**Task item**
From the passage below on blockchain and renewable energy, list all the major factors that Climate Claims Watch cites as causing carbon offsetting to be largely ineffective.

These are but some of the practical ways that blockchain can be used in the real world, providing real benefits and solving real problems. Now, the question remains, can these benefits also be applied to the renewable energy industry, which is crucial in tackling the global crisis of climate change?
Can Blockchain Improve the Renewable Energy Industry?
Any type of digital system needs a way to record and store data, and this is where the strength of blockchain lies—in being able to provide immutability, security and transparency of records. Because of this, it streamlines processes and limits the use of intermediaries, which then increases efficiency, reduces overhead costs and maximizes profits.
Although it has been suggested by experts for blockchain to use renewable energy in order to reduce energy consumption, it is still not possible at the moment. This is because renewable energy has a fluctuating supply and demand, and a mining facility has to operate without power interruptions.
On the other hand, blockchain can help renewable energy become more efficient, stable, secure and affordable, which will greatly help in its mass adoption. How so? For one, blockchain can be used in carbon offsets, which refer to certificates of carbon credits that can be traded between companies to reduce their carbon footprint.
For instance, company A has removed 10 units of carbon from its emissions, it creates a carbon offset, which company B can buy to lower down its carbon footprint. But carbon offsetting has been criticized for its inefficiency. Climate Claims Watch, an organization that aims to act as a watchdog for corporate carbon footprint, cites poor offsetting ambition, creative accounting and zero accountability as the major factors that cause carbon offsetting to be largely ineffective.
A blockchain-based platform will be able to immutably and accurately enter all carbon offset transactions into a secure and tamper-proof database and provide transparency of records that will enable accountability. With these two issues resolved, relevant government agencies will not only be able to monitor if a company is cheating, but they can also more accurately gauge the effectiveness of carbon offsetting and make the necessary adjustments.

**Dataset extract**
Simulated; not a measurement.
{"formula": "MgFe4Ge6", "space_group": "I-42m", "property": "orbital make-up of the electronic states", "method": {"name": "r²SCAN, with Löwdin's projections of the states", "program": "our DFT code", "known_error": "In our tests on 61 crystals, our DFT code and VASP agreed within 0.05 eV on a centre and 1 point on a share nine times in ten, but another choice of orbitals often changes a share by 10 to 60% of itself, and typically moves a centre by 0.1 eV, or by 0.3 for an early metal's d and 0.7 for a metal's p."}, "notes": ["Our DFT code projects the states on free atoms' orbitals, made orthogonal by Löwdin's method, and our own script averages over energy, so counts and shares are approximate.", "A shell's centre is the mean energy of the middle 80% of its filled states, over all its element's atoms, and its marks are the means around their 10% and 90% points. Its count includes its share of the bonds, so a formally empty shell has one too.", "Energies are from the Fermi level, and states are counted down to −12 eV, or −17 for Ge 4s and Ge 4p. A shell may have gaps between its marks, so its centre is a mean and needn't be a level. Weight in a distant band can pull a mark far out, and the centre too.", "Densities of states are of both spins, and are converged to about 5%, except beside narrow peaks and in dips. Those at the Fermi level are averaged over about 0.1 eV, so beside a steep edge they take in its tail.", "The rest of the states lies in shells that aren't named, such as most elements' outer s, or in no orbital, as between the atoms. Most metals' empty p shells aren't projected on, so their neighbours' counts and shares take in part of that weight.", "The remaining notes are on the crystal's structure and ground state.", "r²SCAN puts the magnetic metals Cr, Fe and Co too low in energy beside many of their compounds, so one that has been made can seem unstable, most of all where that element is among its competing phases.", "r²SCAN can give a metal moments that are too large, or that the real one lacks, and can choose the wrong order."], "caution": "The crystal's structure or ground state is in some doubt; see the notes after the results.", "structure": {"cell": {"a": 6.137, "c": 8.912}, "sites": [["Mg", "2a", 0, 0, 0], ["Fe", "8i", 0.1659, 0.1659, 0.4198], ["Ge", "4c", 0, 0.5, 0], ["Ge", "8i", 0.1755, 0.1755, 0.7107]], "relaxed_in": "r²SCAN", "starting_structure": "a guess, made by putting other elements into another crystal's structure, and relaxing or resizing it with learned potentials"}, "values": {"filled_shells": {"Fe 3d": {"electrons_per_atom": 7.0, "centre_eV": -2.24, "lower_mark_eV": -4.5, "upper_mark_eV": -0.7}, "Ge 4s": {"electrons_per_atom": 1.5, "centre_eV": -8.73, "lower_mark_eV": -11.4, "upper_mark_eV": -3.6}, "Ge 4p": {"electrons_per_atom": 2.8, "centre_eV": -3.7, "lower_mark_eV": -8.2, "upper_mark_eV": -1.1}}, "states_at_the_fermi_level_per_eV_per_atom": 0.13, "mean_states_per_eV_per_atom_in_ranges_from_the_fermi_level": {"−1.5 to 0 eV": 0.72, "−0.3 to 0 eV": 0.42, "0 to 0.3 eV": 0.32, "0 to 1.5 eV": 0.44}, "shares_at_the_fermi_level_percent": {"Fe 3d": 70, "Ge 4p": 21, "Ge 4s": 3, "the rest": 6}, "states_at_the_fermi_level_per_eV_per_atom_of_its_element": {"Fe 3d": 0.26, "Ge 4s": 0.006, "Ge 4p": 0.052}}, "ground_state": {"method": "r²SCAN", "program": "our DFT code", "energy_above_hull_meV_per_atom": 138, "magnetic_order": "antiferromagnetic"}, "notes_on_the_results": {"notes": ["Within 1.5 eV of the Fermi level the density of states, per eV and atom and averaged over about 0.1 eV, is highest (1.11) at −1.35 eV. Within 1.5 eV of the Fermi level it is lowest (0.13) at the Fermi level.", "The remaining notes are on the crystal's structure and ground state.", "In its magnetic order, a distortion strains the crystal by up to 0.4% and shifts atoms by up to 0.02 Å, which is averaged out in the structure that is given."]}, "run_times": {"this_property": ["Our DFT code, r²SCAN single point with density of states (22 atoms, 144 k-points, 968-point k-mesh for the density of states, spin-polarised): 4.7 min on 16 vCPUs (Intel Xeon)."]}}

**Result**
Poor offsetting ambition, creative accounting and zero accountability.